Here are a few recent facts about NAMB gleaned from public documents and news reports.
[In the interest of full disclosure, I have a bunch of swag from NAMB, picked up at recent SBC annual meetings. My favorite is the small duffel with NAMB logo. I use it to house my spotting scope for bird watching. My wife’s favorite is the cozy blanket, soft and warm. Although NAMB is only 48.6 miles from my humble domicile, I haven’t been there in over a decade. Kevin Ezell, NAMB president, preached at my church around 2010 or so. He refused an honorarium and gave me a nice NAMB polo shirt. It still fits. Oh, I did meet with a couple of NAMB guys a few years ago at the local Chick-fil-a. I bought my own lunch.]
NAMB is receiving record Annie Armstrong offerings.
Last year’s offering was $66.5 million, a record. Whatever the tire slashers are doing, and they are loud, mostly anonymous, and persistent, it hasn’t stopped ordinary SBCers and churches from NAMB support. The venerable Cooperative Program provides a little over one-third of NAMB’s total income. The Annie Armstrong offering, designated money specifically for NAMB, accounts for about one-half. Churches support NAMB both ways and NAMB is financially healthy.

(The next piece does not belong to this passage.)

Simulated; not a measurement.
{"formula": "K2NpTa3O12", "space_group": "R-3m", "property": "spin–orbit splittings at the band edges", "method": {"name": "r²SCAN with spin–orbit coupling", "program": "dft", "known_error": "In our tests on 11 semiconductors with no atom heavier than tellurium, r²SCAN's split-off energies were typically 5% under the measured ones (in Carrier and Wei, arXiv:cond-mat/0403409), while its gaps are usually too narrow, and its spin splittings have had only one test against measurement (Sakano et al., arXiv:1205.3005)."}, "notes": ["The bands, and so the gap, were made self-consistent with spin–orbit coupling, with no atom moved.", "The crystal has an inversion, which with time reversal keeps every level twofold, so no band's spins are split.", "Coordinates of k are in the reciprocal axes of the conventional cell.", "The remaining notes are on the crystal's structure and ground state.", "Where empty 5f levels set the gap, that in r²SCAN can be far narrower than a hybrid functional's, and we haven't tested it against measurement.", "With spin–orbit coupling a gap in r²SCAN is usually too narrow, so it needn't be nearer the real one than the gap without."], "structure": {"cell": {"a": 7.374, "c": 18.789}, "sites": [["K", "6c", 0, 0, 0.4035], ["Np", "3a", 0, 0, 0], ["Ta", "9d", 0.5, 0, 0.5], ["O", "18h", 0.1265, 0.8735, 0.1852], ["O", "18h", 0.1273, 0.8727, 0.9375]], "relaxed_in": "r²SCAN", "starting_structure": "a calculated one from the Alexandria database"}, "values": {"r²SCAN_gap_without_the_coupling_eV": 0.95, "r²SCAN_gap_with_the_coupling_eV": 0.79, "valence_top_at": "near k = (0.07, 0.07, 1.5)", "conduction_bottom_at": "zone-boundary point k = (0, 0, 1.5)", "valence_spin_splitting_meV": 0, "valence_spin_splitting_coefficient_α_eV_Å": 0, "conduction_spin_splitting_meV": 0, "conduction_spin_splitting_coefficient_α_eV_Å": 0}, "ground_state": {"method": "r²SCAN", "program": "dft", "energy_above_hull_meV_per_atom": 76, "magnetic_order": "none"}, "notes_on_the_results": {"notes": ["Without the coupling, neither edge is a threefold level that lies clear of the other bands, so no split-off energy is given."]}, "run_times": {"this_property": ["r²SCAN+SOC single point with band energies (18 atoms, 4×4×4 k-mesh, with a search for the band edges over many further k-points): 4.4 min on 16 vCPUs (Intel Xeon)."]}}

NAMB is doing a lot of things.
Exactly what do we want from NAMB? Inertia and indolent consumption of our funding?
Not me. NAMB is doing church planting, evangelism, relief work and other things. Read their ministry report for more details here.
SEND Relief is budgeted for $5 million annually for SEND Relief Ministry Center Development. Their website lists 16 of these. Looks like a good place to visit and look around.

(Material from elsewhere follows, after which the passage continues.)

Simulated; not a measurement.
{"formula": "RaAsF", "space_group": "Cmcm", "property": "plasma frequency and Fermi velocity", "method": {"name": "r²SCAN+rVV10", "program": "The DFT code and BoltzTraP2 26.3.1", "known_error": "In our tests on 28 metals, its plasma frequencies missed the measured ones by 13% in the median and were mostly too high, most of all in the magnets Fe and FeSn, at 1.7 and 2.6 times the measured."}, "notes": ["BoltzTraP2 interpolated the bands from 616 irreducible k-points. The sums over the Fermi surface are at 300 K, without spin–orbit coupling. The plasma frequency is Drude's, unscreened. All electrons are taken to have one mean free path λ, which isn't calculated. Correlations that make electrons heavier are left out.", "The remaining notes are on the crystal's structure and ground state.", "Nearly all the compounds of Ra from which the hull is built are copies of like elements' compounds, so a missing competing phase is likelier than usual."], "values": {"plasma_frequency_eV": 3.22, "rms_fermi_velocity_1e5_m_per_s": 7.4, "resistivity_times_mean_free_path_1e-16_ohm_m2": 37.9, "lowest_plasma_frequency_eV": 0.22, "highest_plasma_frequency_eV": 5.15, "resistivity_times_mean_free_path_along_best_axis_1e-16_ohm_m2": 16.7, "resistivity_times_mean_free_path_along_worst_axis_1e-16_ohm_m2": null}, "structure": {"cell": {"a": 4.662, "b": 15.078, "c": 4.313}, "sites": [["Ra", "4c", 0, 0.1483, 0.25], ["As", "4c", 0, 0.4569, 0.25], ["F", "4c", 0, 0.7428, 0.25]], "relaxed_in": "r²SCAN+rVV10", "starting_structure": "a guess, made by putting other elements into another crystal's structure, with its cell estimated from like compounds, by learned potentials and a fit to DFT's volumes"}, "ground_state": {"method": "r²SCAN+rVV10", "program": "dft", "energy_above_hull_meV_per_atom": 0, "magnetic_order": "none"}, "notes_on_the_results": {"notes": ["The plasma frequency is 5.15 eV along c, 2.12 along a and 0.22 along b, with a root mean square of 3.22. On their own k-mesh, these sums have 0.18 states per eV and atom at the Fermi level.", "The resistivity times λ is 16.7 × 10⁻¹⁶ Ω m² along c, 52.5 along a and 5500 along b, with a harmonic mean of 37.9. A product of over 999 isn't given as a value, since it is only rough, and the k-mesh's noise can make it far too low."]}, "run_times": {"this_property": ["r²SCAN+rVV10 single point with band energies (6 atoms, 280 k-points, bands at 98 k-points): 38 s on 4 vCPUs (Intel Xeon).", "r²SCAN+rVV10 single point with band energies, 4 runs (6 atoms, 280 k-points): from 19 s (bands at 320 k-points) to 34 s (bands at 616 k-points) on 16 vCPUs (Intel Xeon), summing to 98 s.", "BoltzTraP2, band interpolation and Boltzmann transport, 3 runs (6 atoms, 2 bands): from 3 s (98 irreducible k-points) to 3 s (616 irreducible k-points) on 4 vCPUs (Intel Xeon), summing to 9 s.", "Together these used 29 vCPU-minutes."]}}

Church Planting is NAMB’s main activity, and the entity claims to spend half of their income on it. around $62m this year. Looks good to me.
Does any other church planting network support planters better than NAMB?
I don’t know of one.
Consider this article of last week about NAMB paying the entire premium for family coverage for planters for their first year of coverage? Impressive, especially to planters.

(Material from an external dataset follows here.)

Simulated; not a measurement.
{"formula": "RhPt2Ga8", "space_group": "C2/m", "property": "electric field gradients and quadrupole couplings", "method": {"name": "r²SCAN", "program": "our DFT code", "known_error": "In our tests on 74 crystals, 83 quadrupole couplings of various elements lay typically 10% from the measured ones, and within 25% four times in five, though small ones can be far off."}, "notes": ["The gradients are for atoms at rest. Vzz is the tensor's principal value of largest size. A coupling is the size of eQVzz/h, for the isotope's tabulated quadrupole moment Q (Stone, IAEA, INDC(NDS)-0833, 2021). A site's number counts its element's sites in the structure's order. The gradients are calculated with harder PAW data than usual, which can change the gradients at elements other than Pt by about a tenth.", "Spin–orbit coupling is left out, which can move the gradients at and beside Pt. In our tests it moved some heavy elements' by next to nothing, and Bi's in Bi₂Se₃ by over half.", "The gradient at Pt is what is left of large parts that cancel. In our repeats of gradients over 0.3 × 10²¹ V/m² that passed our other checks, our DFT code's and VASP's sizes differed by over a quarter at 3 of 36 sites of Pd and 12 of 55 of Pt."], "caution": "Some of these results are doubtful; see the notes after them.", "structure": {"cell": {"a": 19.13, "b": 3.174, "c": 6.079, "beta": 102.77}, "sites": [["Rh", "2a", 0, 0, 0], ["Pt", "4i", 0.3352, 0, 0.3513], ["Ga", "4i", 0.0975, 0, 0.3481], ["Ga", "4i", 0.1405, 0, 0.9639], ["Ga", "4i", 0.2752, 0, 0.7085], ["Ga", "4i", 0.4688, 0, 0.2889]], "relaxed_in": "r²SCAN", "starting_structure": "a calculated one from the Alexandria database"}, "values": {"sites": {"Rh": {"Vzz_1e21_V_per_m2": 4.86, "asymmetry": 0.3}, "Ga1": {"Vzz_1e21_V_per_m2": -13.0, "asymmetry": 0.25, "isotope": "69Ga", "quadrupole_coupling_size_MHz": 53.7, "highest_NQR_line_MHz": 27.1}, "Ga2": {"Vzz_1e21_V_per_m2": -5.45, "asymmetry": 0.17, "isotope": "69Ga", "quadrupole_coupling_size_MHz": 22.5, "highest_NQR_line_MHz": 11.3}, "Ga3": {"Vzz_1e21_V_per_m2": -4.5, "asymmetry": 0.2, "isotope": "69Ga", "quadrupole_coupling_size_MHz": 18.6, "highest_NQR_line_MHz": 9.36}, "Ga4": {"Vzz_1e21_V_per_m2": -7.97, "asymmetry": 0.33, "isotope": "69Ga", "quadrupole_coupling_size_MHz": 33.0, "highest_NQR_line_MHz": 16.8}}}, "ground_state": {"method": "r²SCAN", "program": "our DFT code", "energy_above_hull_meV_per_atom": 87, "magnetic_order": "none"}, "notes_on_the_results": {"notes": ["By Löwdin's projections, Pt's d orbitals hold 8.98 electrons, and dxy + dx²−y² − (dxz + dyz)/2 − dz² is −0.03, with z along the axis of Vzz. These counts move charge from anions to cations, so they compare only between sites with like neighbours, and to about 0.03 electron. A positive imbalance makes Vzz more positive, but uneven p orbitals, which aren't counted, often outweigh it.", "At Rh, Ga1, Ga2, Ga3 and Ga4, a coarser mesh of k-points may change the gradient by up to a quarter, or by 0.04 × 10²¹ V/m² where it is small.", "Where the asymmetry is near 1, Vzz's sign and axis say little."]}, "run_times": {"this_property": ["Our DFT code, r²SCAN single point with electric field gradients, 2 runs (11 atoms, 800 eV cutoff): 40 s (480 k-points) and 87 s (1,260 k-points) on 16 vCPUs (AMD EPYC).", "Our DFT code, r²SCAN single point (11 atoms, 480 k-points): 17 s on 16 vCPUs (AMD EPYC).", "Together these used 38 vCPU-minutes."]}}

Or what about NAMB’s policy of jump starting planter retirement accounts with a $1,000 deposit? Outstanding policy.
NAMB president says,
“When these new additions are combined with what we already provide through assessment, funding, training, coaching and care, Send Network cares for its planters better than any other church planting network,” Ezell said. “That’s what Southern Baptists expect and that is what their church planters deserve.”
I read that NAMB sends gift cards to planters. Sounds like a nice thing to do to encourage planters on their birthday or holidays or whatever. Who would gripe about that? (Answer: the tire-slashers)
NAMB is budgeting for “Ministry Housing for Residency Programs” at $20 million for this year. I presume this temporary housing for planters in areas difficult to find affordable housing. Sounds like a good plan to me.
Pay no attention to the critics touting the outstanding church plant numbers of pre-2010. No way to verify those numbers. Here is a real number: NAMB reports having started 588 churches in 2020 (which is, I presume, the last comparable reporting year). Only 40% of this number are “white” churches. The rest are various or multi-ethnicities.
NAMB is getting back into collegiate ministry. They have money. State conventions do not. NAMB, seems to me from my limited experience, would likely do a better job at it than the states. State conventions can do all the college ministry they want in their state if they convince churches they are doing a good job.
Give me enough information and I’d probably find things I so not like but I’d rather have an active, progressive NAMB that is engaging church planters, that has the support of SBC individuals and churches than a lugubrious legacy entity that doles out funding like it always has, untethered to results.
And, sure, some of the tire slashers like to spend time examining websites of NAMB affiliated church plants, a “Gotcha!” game.
Bottom line: NAMB has the support of Southern Baptists.